* [Assigned task]: Could you return every record below without changing a word?

* [Records]:
= = = = =
Tetragonal ScRuCo2C from first principles

The starting structure is a calculated one from the Open Quantum Materials Database.

How was it computed?
Structure relaxed by r2SCAN in our DFT code. Relaxed separately: the hybrid HSE06 (our DFT code) and PBEsol (our DFT code).

Computing times, on virtual CPUs of a shared AMD EPYC server
Method | k-points | One run
r2SCAN (our DFT code) | 11×11×10 | 74 s on 1 CPU
PBEsol (our DFT code) | 11×11×10 | 50 s on 1 CPU
TASK (VASP) | 11×11×10 | not given
r2SCAN (our DFT code, second run) | 11×11×10 | 48 s on 1 CPU
HSE06 (our DFT code) | 9×9×8 | 48 s on 8 CPUs
PBEsol+DMFT (w2dynamics) | 14×14×14 | not given
One run is the wall time to compute the 5-atom cell from scratch, at fixed geometry with those k-points, plus any analysis of its bands, orbitals and charges, which differs between methods. DMFT's k-points and times are for primitive cells, which can have fewer atoms, and one run covers its bands and all the iterations of its loop.

r2SCAN tends to overstate a metal's moments. The formation energy's elemental references include diamond-cubic C. HSE06 tends to make a metal's bands too wide and its moments too large, so a GGA is often nearer to measurement. The density of states is a broadened average over interpolated bands, and can be 20% or more from the value at the Fermi level itself. Bulk ScRuCo2C was computed with parallel spins. At its relaxed geometry under PBEsol, the lower of two antiparallel starts ends within 15 meV per magnetic atom, so the true order is left open. That test may not hold for r2SCAN, which finds much larger moments.

Where are the atoms?
data_ScRuCo2C
_symmetry_space_group_name_H-M 'P4/mmm'
_symmetry_Int_Tables_number 123
_cell_length_a 3.837
_cell_length_b 3.837
_cell_length_c 4.023
_cell_angle_alpha 90
_cell_angle_beta 90
_cell_angle_gamma 90
loop_
_atom_site_label
_atom_site_fract_x
_atom_site_fract_y
_atom_site_fract_z
C1 0.5 0.5 0.5
Sc1 0 0 0
Co1 0 0.5 0.5
Ru1 0.5 0.5 0

What does the calculation predict?
Property | r2SCAN | HSE06 | PBEsol
Formation energy (eV/atom) | −0.276 | n/a | −0.346
Spin moment per atom (μB) | 0.32 | 0.49 | 0.19
Volume per atom (Å³) | 11.85 | n/a | 11.51
Bulk modulus (GPa) | n/a | n/a | 239
Density of states at E_F (states/eV per atom) | 0.40 | 0.29 | 0.43

It has no band gap in r2SCAN, and the states at the Fermi level are mainly Co d and Ru d. It has none in HSE06 either. Dynamical mean-field theory (PBEsol+DMFT in w2dynamics; U = 7.3 eV and J = 0.88 eV on Co d; U = 4.7 eV and J = 0.62 eV on Ru d) describes the paramagnet at 600 K. Such results depend on U and J. The paramagnet is a Fermi liquid. It has a mass enhancement of 1.7 and no large unscreened d moment.

What is known of its stability?
At 0 K, r2SCAN finds no imaginary vibration at the zone centre.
= = = = =
* [Solution for this task]:
Tetragonal ScRuCo2C from first principles

The starting structure is a calculated one from the Open Quantum Materials Database.

How was it computed?
Structure relaxed by r2SCAN in our DFT code. Relaxed separately: the hybrid HSE06 (our DFT code) and PBEsol (our DFT code).

Computing times, on virtual CPUs of a shared AMD EPYC server
Method | k-points | One run
r2SCAN (our DFT code) | 11×11×10 | 74 s on 1 CPU
PBEsol (our DFT code) | 11×11×10 | 50 s on 1 CPU
TASK (VASP) | 11×11×10 | not given
r2SCAN (our DFT code, second run) | 11×11×10 | 48 s on 1 CPU
HSE06 (our DFT code) | 9×9×8 | 48 s on 8 CPUs
PBEsol+DMFT (w2dynamics) | 14×14×14 | not given
One run is the wall time to compute the 5-atom cell from scratch, at fixed geometry with those k-points, plus any analysis of its bands, orbitals and charges, which differs between methods. DMFT's k-points and times are for primitive cells, which can have fewer atoms, and one run covers its bands and all the iterations of its loop.

r2SCAN tends to overstate a metal's moments. The formation energy's elemental references include diamond-cubic C. HSE06 tends to make a metal's bands too wide and its moments too large, so a GGA is often nearer to measurement. The density of states is a broadened average over interpolated bands, and can be 20% or more from the value at the Fermi level itself. Bulk ScRuCo2C was computed with parallel spins. At its relaxed geometry under PBEsol, the lower of two antiparallel starts ends within 15 meV per magnetic atom, so the true order is left open. That test may not hold for r2SCAN, which finds much larger moments.

Where are the atoms?
data_ScRuCo2C
_symmetry_space_group_name_H-M 'P4/mmm'
_symmetry_Int_Tables_number 123
_cell_length_a 3.837
_cell_length_b 3.837
_cell_length_c 4.023
_cell_angle_alpha 90
_cell_angle_beta 90
_cell_angle_gamma 90
loop_
_atom_site_label
_atom_site_fract_x
_atom_site_fract_y
_atom_site_fract_z
C1 0.5 0.5 0.5
Sc1 0 0 0
Co1 0 0.5 0.5
Ru1 0.5 0.5 0

What does the calculation predict?
Property | r2SCAN | HSE06 | PBEsol
Formation energy (eV/atom) | −0.276 | n/a | −0.346
Spin moment per atom (μB) | 0.32 | 0.49 | 0.19
Volume per atom (Å³) | 11.85 | n/a | 11.51
Bulk modulus (GPa) | n/a | n/a | 239
Density of states at E_F (states/eV per atom) | 0.40 | 0.29 | 0.43

It has no band gap in r2SCAN, and the states at the Fermi level are mainly Co d and Ru d. It has none in HSE06 either. Dynamical mean-field theory (PBEsol+DMFT in w2dynamics; U = 7.3 eV and J = 0.88 eV on Co d; U = 4.7 eV and J = 0.62 eV on Ru d) describes the paramagnet at 600 K. Such results depend on U and J. The paramagnet is a Fermi liquid. It has a mass enhancement of 1.7 and no large unscreened d moment.

What is known of its stability?
At 0 K, r2SCAN finds no imaginary vibration at the zone centre.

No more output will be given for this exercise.